▸ About this task
Using the wine tasting piece, answer these:
(a) What wine does the writer usually drink?
(b) In what town is Cellar Wines?
(c) How many people sat around the table at the event?

▸ Source document
• • •

Do you know your Chianti from your Claret? Until recently, I was a wine dunce - but a tasting at Cellar Wines has changed that.

It’s an undisputed fact that I like a wine. Usually it’s a Sauv Blanc. Sometimes a Prosecco. Occasionally, a Charders. Dahling.

But on a Sunday, I drink red. Always red. Perhaps it’s the fact that it pairs so well with a Sunday roast. Or maybe, it’s just that by Sunday, my palate is looking for something different.

Until recently, I wasn’t fussy about my reds. As an Aussie, I naturally lean towards the Barossa Valley reds – Cab Sauv or Shiraz. As long as it’s mellow and smooth, I’ll drink it.

But I’ve recently become a convert to Italian wines – and Italian reds in particular – after attending a wine tasting event at Cellar Wines in Ripley.


The event was Chianti in Focus: Castello di Ama. We sampled six wines from Castello di Ama, a family-owned estate at the heart of the Chianti Classico region, and snacked on cheeseboards and chacuterie meat magnums stacked with English cheeses, artisan crackers, some gorgeous chutneys, salamis and chorizo.  There were 12 of us around a long table in the main Cellar Wines shop space, which made for a sociable and fun evening.

• • •

▸ Source material
Hf 9.234 10.267 19.303
Hf 0.979 1.439 19.436
O 7.753 8.99 19.385
O 1.682 10.342 19.498
O 3.953 7.964 19.644
Hf 3.685 10.069 19.606
O 4.312 1.137 19.841
O 10.569 2.878 19.815
O 8.532 6.183 19.847
O 8.096 0.95 19.888
O 5.96 3.093 20.009
Hf 10.099 4.885 19.972
Hf 3.891 3.237 20.106
O 10.145 8.775 20.305
Hf 6.821 5.02 20.442
O 2.49 4.623 20.496
O 5.556 9.866 20.519
Hf 6.236 1.094 20.679
O 8.482 3.805 20.67
O 10.503 0.409 20.788
O 6.486 7.267 20.803
O 2.099 1.998 21.056
O 4.828 5.146 21.074
Hf 8.415 7.864 21.141
Hf 3.403 6.713 21.196
Hf 9.221 2.04 21.397
Hf 0.898 9.608 21.431
O 0.353 5.283 21.545
O 2.994 10.102 21.549
O 1.547 7.671 21.573
O 7.729 9.893 21.858
O 7.321 1.962 22.215
O 4.065 2.918 22.183
Hf 1.695 3.83 22.271
O 9.16 6.38 22.398
O 5.265 0.535 22.544
O 6.903 4.964 22.509
O 4.411 7.799 22.5
Hf 5.779 9.213 22.483
O -0.19 2.836 22.566
Hf 3.217 0.871 22.687
O 3.071 5.466 22.938
O 10.243 8.779 22.89
Hf 0.187 6.774 22.983
O 1.177 -0.213 23.227
Hf 5.022 4.532 23.21
O 7.433 7.988 23.247
O 9.259 0.739 23.424
O 2.107 2.25 23.679
Hf 8.661 9.717 23.697
Hf 7.846 6.054 23.996
Hf 6.681 1.427 24.074
Hf 0.253 1.489 24.065
O 0.889 5.056 24.052
O 1.654 7.721 24.309
O 5.967 3.208 24.428
O 6.387 10.189 24.388
O 3.489 10.311 24.355
O 5.722 6.047 24.507
O 9.95 6.672 24.824
Hf 2.632 6.019 24.939
O 3.699 4.279 25.092
O 8.574 4.424 25.209
Hf 1.673 9.562 25.211
O 0.301 2.878 25.514
O 5.019 1.317 25.597
O 7.899 1.456 25.743
O 8.733 9.602 25.701
O 0.829 0.431 25.761
Hf 10.552 4.823 25.755
O 7.685 6.988 25.885
Hf 4.771 10.255 25.922
Hf 4.43 3.053 26.401
Hf 5.777 6.828 26.391
O 3.71 6.96 26.387
O 1.469 5.697 26.56
Hf 9.454 7.774 26.572
O 0.338 8.765 26.629
Hf 7.859 3.276 26.824
O 3.018 9.521 26.754
O 6.007 4.323 26.875
O 5.914 8.825 26.888
Hf 8.128 -0.12 27.323
Hf 0.572 1.847 27.321
O 2.584 2.694 27.333
O 9.819 3.383 27.326
O 9.938 6 27.509
O 9.894 0.532 27.823
O 4.552 0.231 27.909
O 7.18 1.669 28.055
Hf 2.474 6.689 28.145
O 8.985 8.931 28.193
O 6.25 6.58 28.332
O 1.486 0.227 28.548
O 3.796 5.207 28.514
O 4.839 2.869 28.732
Hf -0.034 9.731 28.712
O 7.894 4.229 28.759
Hf 3.116 9.91 28.798
O 1.607 8.46 28.944
O 0.6 2.997 29.048
Hf 10.174 4.634 29.012
Hf 5.942 4.708 29.012
O 6.892 10.284 29.008
O 4.219 8.22 29.143
Hf 2.56 3.627 29.162
O 1.323 5.384 29.192
Hf 5.695 1.081 29.257
Hf 6.23 8.379 29.283
O 4.423 -0.16 30.549
O 7.49 7.35 30.515
O 10.209 10.297 30.497
O 2.824 2.429 30.734
H 7.15 2.312 30.846
O 5.227 4.831 30.831
O 9.816 5.143 30.872
H 2.631 7.008 31.145
O 6.026 8.959 31.52

A periodic cell (H4Hf39O89Si104, charge +2), relaxed in r2SCAN:
236
Lattice="10.8885 0 0 0 10.8885 0 -0.3885 -0.5417 31.6355" pbc="T T T"
O 1.202 4.147 0.191
O 1.281 9.399 0.151
Si 7.571 8.345 0.324
Si 0.113 10.531 0.423
Si 5.313 10.698 0.443
Si 2.414 3.073 0.482
Si 5.86 4.977 0.606
Si -0.001 5.197 0.58
Si 7.448 3.168 0.67
Si 2.338 8.262 0.67
Si 9.277 9.464 1.637
Si 1.235 1.34 1.663
Si 6.53 1.338 1.795
Si 3.987 4.132 1.837
Si 9.309 4.04 1.853
Si 1.126 6.747 1.929
Si 6.669 6.776 1.854
Si 3.894 9.499 1.881
Si 7.996 -0.024 3.072
Si 10.723 2.632 3.11
Si 2.533 0.034 3.165
Si 5.212 2.681 3.221
Si 2.597 5.45 3.216
Si 8.052 5.471 3.244
Si 5.272 8.119 3.201
Si 10.605 8.156 3.154
Si 9.351 1.311 4.494
Si 1.197 4.035 4.492
Si 6.628 4.068 4.529
Si 1.137 9.527 4.486
Si 6.656 9.52 4.497
Si 3.879 1.339 4.59
Si 3.905 6.804 4.594
Si 9.376 6.808 4.616
Si 5.29 -0.025 5.886
Si 10.692 -0.023 5.891
Si 2.528 2.713 5.92
Si 8.005 2.695 5.868
Si 5.274 5.422 5.919
Si 10.763 5.415 5.894
Si 2.513 8.179 5.886
Si 7.987 8.177 5.913
Si 9.373 4.06 7.231
Si 3.909 9.514 7.24
Si 1.165 1.344 7.255
Si 6.646 1.341 7.26
Si 3.907 4.067 7.287
Si 1.205 6.787 7.28
Si 6.636 6.805 7.26
Si 9.351 9.516 7.286
Si 2.556 -0.006 8.59
Si 5.285 2.701 8.632
Si 10.718 2.716 8.62
Si 8.023 5.44 8.583
Si 10.718 8.148 8.636
Si 5.261 8.151 8.614
Si 7.996 -0.011 8.651
Si 2.565 5.437 8.662
Si 3.895 1.337 9.983
Si 9.371 1.367 9.994
Si 1.189 4.06 10.01
Si 6.67 4.098 9.951
Si 3.946 6.794 10.017
Si 9.364 6.771 9.996
Si 1.223 9.52 9.964
Si 6.609 9.506 9.997
Si -0.114 0.012 11.32
Si 8.028 2.77 11.328
Si 7.959 8.105 11.338
Si 2.577 8.175 11.345
Si 5.239 -0.016 11.359
Si 2.557 2.696 11.374
Si 5.321 5.414 11.358
Si 10.735 5.43 11.383
Si 6.591 1.448 12.614
Si 9.373 9.51 12.567
Si 3.954 4.049 12.711
Si 1.261 6.79 12.704
Si 1.212 1.345 12.78
Si 9.38 4.081 12.777
Si 6.643 6.745 12.79
Si 3.898 9.509 12.774
Si 8.011 0.07 13.786
Si 10.714 8.167 13.943
Si 5.282 2.713 14.135
Si 2.67 5.438 14.08
Si 5.239 8.105 14.122
Si 2.566 -0.002 14.187
Si -0.104 2.754 14.154
Si 8.017 5.389 14.198
Si 6.707 9.616 15.127
Si 9.263 1.345 15.284
Si 9.503 6.781 15.403
Si 1.151 9.437 15.416
Si 1.337 4.123 15.507
Si 3.976 1.326 15.592
Si 6.615 4.039 15.608
Si 3.949 6.748 15.63
Si 8.148 8.367 16.399
Si 10.36 -0.261 16.527
Si 5.592 -0.004 16.739
Si 0.374 5.894 16.72
Si 2.019 7.648 16.664
Si 7.704 2.301 16.779
Si 2.931 3.015 16.906
Si 5.171 5.232 17.104
O 9.206 9.52 17.186
O 7.019 7.654 17.304
O 6.673 1.107 17.357
O 4.052 4.063 17.625
O 10.619 0.455 18.007
H 8.399 2.839 17.981
O 5.059 9.872 17.961
H 2.224 8.084 18.069
O 0.035 5.429 18.243
O 2.345 2.449 18.342
O 5.761 5.796 18.549
Hf 5.998 8.03 18.968
O 7.764 8.998 19.341
Hf 9.259 10.291 19.269
Hf 1.015 1.42 19.456
O 1.725 10.344 19.525
O 3.982 7.946 19.661
Hf 3.722 10.051 19.67
O 10.523 2.799 19.771
O 8.578 6.068 19.754
O 4.277 1.131 19.873
Hf 10.147 4.783 19.93
O 8.037 0.849 19.966
O 5.927 3.072 20.021
Hf 3.832 3.249 20.176
O 10.183 8.787 20.271
Hf 6.8 4.97 20.423
O 2.438 4.674 20.566
O 5.612 9.857 20.59
Hf 6.172 1.11 20.731
O 8.472 3.765 20.686
O 10.489 0.389 20.763
O 6.537 7.185 20.755
Hf 8.504 7.759 20.88
O 2.086 2.057 21.062
O 4.813 5.104 21.06
Hf 3.37 6.659 21.18
Hf 9.191 2.006 21.401
Hf 0.947 9.605 21.446
O 1.553 7.642 21.546
O 0.219 5.298 21.576
O 3.044 10.055 21.599
O 7.773 9.459 22.017
O 4.08 2.901 22.221
O 7.32 1.873 22.275
Hf 1.639 3.891 22.393
O 6.899 4.956 22.506
O 9.081 6.657 22.485
O 4.402 7.728 22.544
O 5.239 0.485 22.588
O -0.258 2.81 22.571
Hf 5.743 9.179 22.579
Hf 3.161 0.882 22.76
O 3.069 5.519 22.963
O 1.187 -0.042 23.063
Hf 0.266 6.784 23.07
O 10.484 8.851 23.058
Hf 5.018 4.511 23.248
O 9.233 0.597 23.51
O 2.071 2.322 23.704
O 7.186 7.947 23.845
Hf 8.775 9.556 23.752
O 0.812 5.015 24.034
Hf 7.853 5.948 24.007
Hf 6.603 1.358 24.148
Hf 0.213 1.459 24.057
O 1.776 7.752 24.268
O 5.976 3.201 24.419
O 3.275 -0.347 24.472
O 6.209 10.147 24.487
O 5.655 6.076 24.569
Hf 3.406 6.586 24.84
O 9.971 6.687 24.834
O 8.631 4.258 25.063
O 3.727 4.499 25.127
Hf 1.623 9.515 25.334
O 4.449 8.249 25.42
O 0.314 2.837 25.517
O 4.917 1.381 25.592
Hf 10.481 4.716 25.628
O 0.688 0.368 25.73
O 7.804 1.342 25.807
Hf 6.391 7.877 25.782
O 8.47 9.281 25.756
Hf 4.57 10.34 26.047
O 7.843 6.574 26.064
Hf 4.359 3.145 26.371
O 2.494 6.628 26.607
Hf 9.51 7.653 26.687
O 0.255 8.792 26.698
Hf 7.812 3.238 26.856
O 6.022 4.172 26.916
O 2.852 9.651 26.925
O 6.211 9.455 27.112
Hf 0.499 1.837 27.341
O 2.51 2.782 27.28
O 9.791 3.323 27.32
Hf 7.943 -0.131 27.419
O 10.341 5.894 27.368
O 9.803 0.509 27.803
O 6.13 6.97 27.934
O 4.46 0.322 28.037
O 7.138 1.742 28.127
O 8.92 8.865 28.261
Hf 2.597 6.872 28.506
O 1.379 0.335 28.606
O 7.975 4.475 28.601
O 3.88 5.316 28.625
O 4.716 2.935 28.7
Hf 6.018 5.125 28.764
Hf -0.146 9.796 28.757
O 0.611 3.019 29.041
Hf 10.233 4.609 28.968
Hf 3.006 10.088 28.97
Hf 2.638 3.658 29.116
O 1.525 8.619 29.104
O 1.379 5.403 29.175
O 4.147 8.343 29.159
Hf 6.187 8.541 29.214
O 6.904 -0.42 29.269
Hf 5.619 1.254 29.351
O 7.318 7.315 30.398
O 10.149 10.352 30.548
O 4.354 -0.088 30.633
O 2.806 2.41 30.68
O 5.512 4.876 30.677
H 7.265 2.279 30.819
O 9.844 5.161 30.821
H 2.598 7.066 31.113
O 5.989 8.975 31.52

A periodic cell (H4Hf39O89Si104, charge +2), relaxed in r2SCAN:
236
Lattice="10.8885 0 0 0 10.8885 0 -0.3885 -0.5417 31.6355" pbc="T T T"
O 1.336 9.368 0.15
O 1.245 4.165 0.196
Si 7.684 8.365 0.432
Si 0.179 10.513 0.403
Si 5.36 10.667 0.443
Si 2.428 3.058 0.477
Si 0.044 5.221 0.558
Si 7.487 3.171 0.736
Si 2.392 8.233 0.676
Si 5.916 4.999 0.795
Si 1.265 1.334 1.67
Si 9.352 9.504 1.699
Si 6.563 1.32 1.812
Si 3.994 4.109 1.865
Si 9.359 4.067 1.862
Si 1.16 6.745 1.948
Si 3.936 9.485 1.891
Si 6.748 6.813 1.975
Si 8.034 -0.01 3.114
Si 10.759 2.64 3.118
Si 2.571 0.028 3.171
Si 5.24 2.666 3.24
Si 2.619 5.441 3.241
Si 10.658 8.159 3.19
Si 8.126 5.471 3.307
Si 5.307 8.14 3.259
Si 9.383 1.333 4.519
Si 1.225 4.03 4.519
Si 6.663 4.061 4.548
Si 1.181 9.53 4.513
Si 6.692 9.536 4.542
Si 3.908 1.331 4.611
Si 3.929 6.8 4.618
Si 9.431 6.817 4.666
Si 5.315 -0.021 5.921
Si 10.72 -0.021 5.907
Si 2.554 2.704 5.941
Si 8.029 2.696 5.899
Si 5.3 5.414 5.935
Si 10.8 5.409 5.933
Si 2.541 8.173 5.915
Si 8.017 8.175 5.945
Si 1.186 1.34 7.277
Si 6.667 1.343 7.29
Si 3.93 4.061 7.306
Si 9.393 4.062 7.258
Si 1.234 6.784 7.313
Si 6.657 6.799 7.28
Si 3.932 9.51 7.266
Si 9.377 9.519 7.309
Si 2.569 -0.016 8.612
Si 10.732 2.709 8.639
Si 8.036 5.434 8.608
Si 5.276 8.14 8.634
Si 8.012 -0.018 8.674
Si 5.298 2.696 8.658
Si 2.587 5.426 8.685
Si 10.733 8.141 8.659
Si 3.903 1.329 10.003
Si 9.383 1.361 10.012
Si 1.199 4.052 10.029
Si 6.68 4.092 9.975
Si 3.958 6.786 10.038
Si 9.372 6.765 10.018
Si 1.233 9.511 9.987
Si 6.619 9.497 10.015
Si -0.112 0.002 11.336
Si 8.034 2.756 11.346
Si 5.24 -0.032 11.376
Si 2.558 2.683 11.391
Si 5.324 5.403 11.379
Si 10.738 5.417 11.4
Si 7.96 8.094 11.357
Si 2.581 8.159 11.364
Si 6.591 1.434 12.625
Si 9.367 9.504 12.58
Si 3.95 4.038 12.726
Si 1.257 6.778 12.723
Si 1.21 1.332 12.795
Si 9.381 4.066 12.793
Si 6.639 6.734 12.807
Si 3.896 9.492 12.792
Si 7.997 0.05 13.804
Si 10.702 8.158 13.951
Si 5.277 2.697 14.139
Si 2.658 5.418 14.097
Si 5.231 8.086 14.144
Si 2.554 -0.023 14.198
Si -0.112 2.731 14.172
Si 8.007 5.372 14.205
Si 6.692 9.599 15.15
Si 9.246 1.326 15.298
Si 9.482 6.773 15.4
Si 1.129 9.426 15.432
Si 1.322 4.101 15.526
Si 3.97 1.304 15.587
Si 6.606 4.021 15.611
Si 3.931 6.728 15.647
Si 8.128 8.346 16.421
Si 10.329 -0.283 16.549
Si 0.341 5.879 16.713
Si 1.99 7.627 16.665
Si 5.572 -0.017 16.758
Si 7.69 2.289 16.791
Si 2.921 2.976 16.904
Si 5.157 5.206 17.105
O 9.181 9.493 17.213
O 7.003 7.654 17.338
O 6.654 1.099 17.361
O 4.051 4.017 17.636
O 10.575 0.443 18.022
H 8.388 2.838 17.983
O 5.032 9.879 17.991
H 2.162 8.064 18.072
O -0.041 5.439 18.229
O 2.366 2.371 18.34
O 5.752 5.772 18.54
Hf 5.977 8.021 19.004
Hf 9.206 10.248 19.292
Hf 0.955 1.412 19.446
O 7.692 9.003 19.421
O 1.654 10.314 19.544
O 3.912 7.903 19.604
Hf 3.653 10.009 19.681
O 10.531 2.85 19.79
O 8.514 6.173 19.831
O 8.054 0.902 19.913
O 4.277 1.073 19.921
Hf 10.068 4.867 19.937
O 5.92 3.017 20.029
Hf 3.864 3.18 20.074
O 10.086 8.762 20.305
O 2.45 4.618 20.416
Hf 6.796 4.989 20.393
O 8.449 3.787 20.643
O 5.453 9.753 20.658
O 10.461 0.391 20.784
Hf 6.203 0.977 20.752
O 6.46 7.189 20.795
O 4.784 5.093 20.982
Hf 3.239 6.563 21.004
O 2.043 1.995 21.06
Hf 8.366 7.852 21.155
Hf 9.177 2.029 21.375
O 0.322 5.275 21.494
O 1.495 7.645 21.535
Hf 0.835 9.585 21.462
O 2.943 10.048 21.624
O 7.595 9.867 21.915
O 7.282 1.955 22.214
O 3.994 2.923 22.163
Hf 1.634 3.83 22.3
O 9.131 6.363 22.392
O 6.855 4.972 22.476
O 4.273 7.587 22.529
O 5.219 0.51 22.617
O -0.238 2.813 22.562
Hf 3.175 0.871 22.702
Hf 5.681 9.134 22.693
O 2.952 5.508 22.799
O 10.194 8.756 22.878
Hf 0.188 6.717 22.996
Hf 4.958 4.513 23.075
O 1.097 -0.212 23.239
O 7.368 7.961 23.289
O 9.206 0.756 23.436
O 2.072 2.274 23.694
Hf 8.625 9.74 23.708
O 0.736 4.989 23.989
Hf 7.797 6.042 23.971
Hf 6.7 1.443 24.101
Hf 0.217 1.474 24.064
O 5.824 3.232 24.34
O 1.741 7.773 24.328
O 3.353 -0.302 24.445
Hf 3.49 6.775 24.41
O 6.538 10.283 24.398
O 5.682 6.077 24.513
O 9.896 6.678 24.767
O 3.675 4.616 24.886
O 4.788 8.441 24.877
O 8.489 4.335 25.135
Hf 1.69 9.627 25.282
O 0.32 2.855 25.528
O 5.053 1.34 25.553
Hf 10.388 4.718 25.577
O 8.811 9.572 25.703
O 0.761 0.43 25.783
O 7.878 1.443 25.79
O 7.712 6.929 25.919
Hf 4.781 10.288 25.929
Hf 4.371 3.203 26.019
Hf 5.824 7.246 26.29
Hf 9.524 7.779 26.532
O 3.636 6.799 26.563
O 0.395 8.752 26.693
O 3.057 9.581 26.826
Hf 7.804 3.228 26.917
O 5.9 4.087 26.956
O 6.248 9.154 27.056
Hf 0.516 1.844 27.345
O 2.736 2.826 27.272
O 9.799 3.341 27.318
O 10.219 5.942 27.264
Hf 8.058 -0.179 27.363
O 9.876 0.507 27.828
O 4.622 0.317 27.983
O 7.236 1.673 28.14
O 6.177 6.712 28.227
O 9.012 8.866 28.203
Hf 2.847 6.909 28.405
O 1.487 0.308 28.535
O 7.964 4.39 28.664
Hf -0.016 9.747 28.715
O 1.441 5.455 28.816
Hf 10.316 4.677 28.891
O 3.92 5.318 28.928
Hf 3.148 10.086 28.875
O 0.685 3.065 28.997
Hf 5.995 4.816 29.029
O 1.691 8.594 29.044
Hf 2.709 3.645 29.112
O 4.932 2.963 29.189
O 4.284 8.334 29.16
O 7.024 10.356 29.219
Hf 6.359 8.456 29.317
Hf 5.747 1.159 29.372
O 7.582 7.392 30.521
O 10.253 10.297 30.507
O 4.436 -0.135 30.61
O 2.75 2.355 30.659
O 9.983 5.199 30.761
H 7.311 2.325 30.879
O 5.666 5.048 30.922
H 2.635 7.024 31.116
O 6.05 8.936 31.545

• • •

▸ Solution to this problem
(a) A Sauv Blanc.
(b) Ripley.
(c) 12.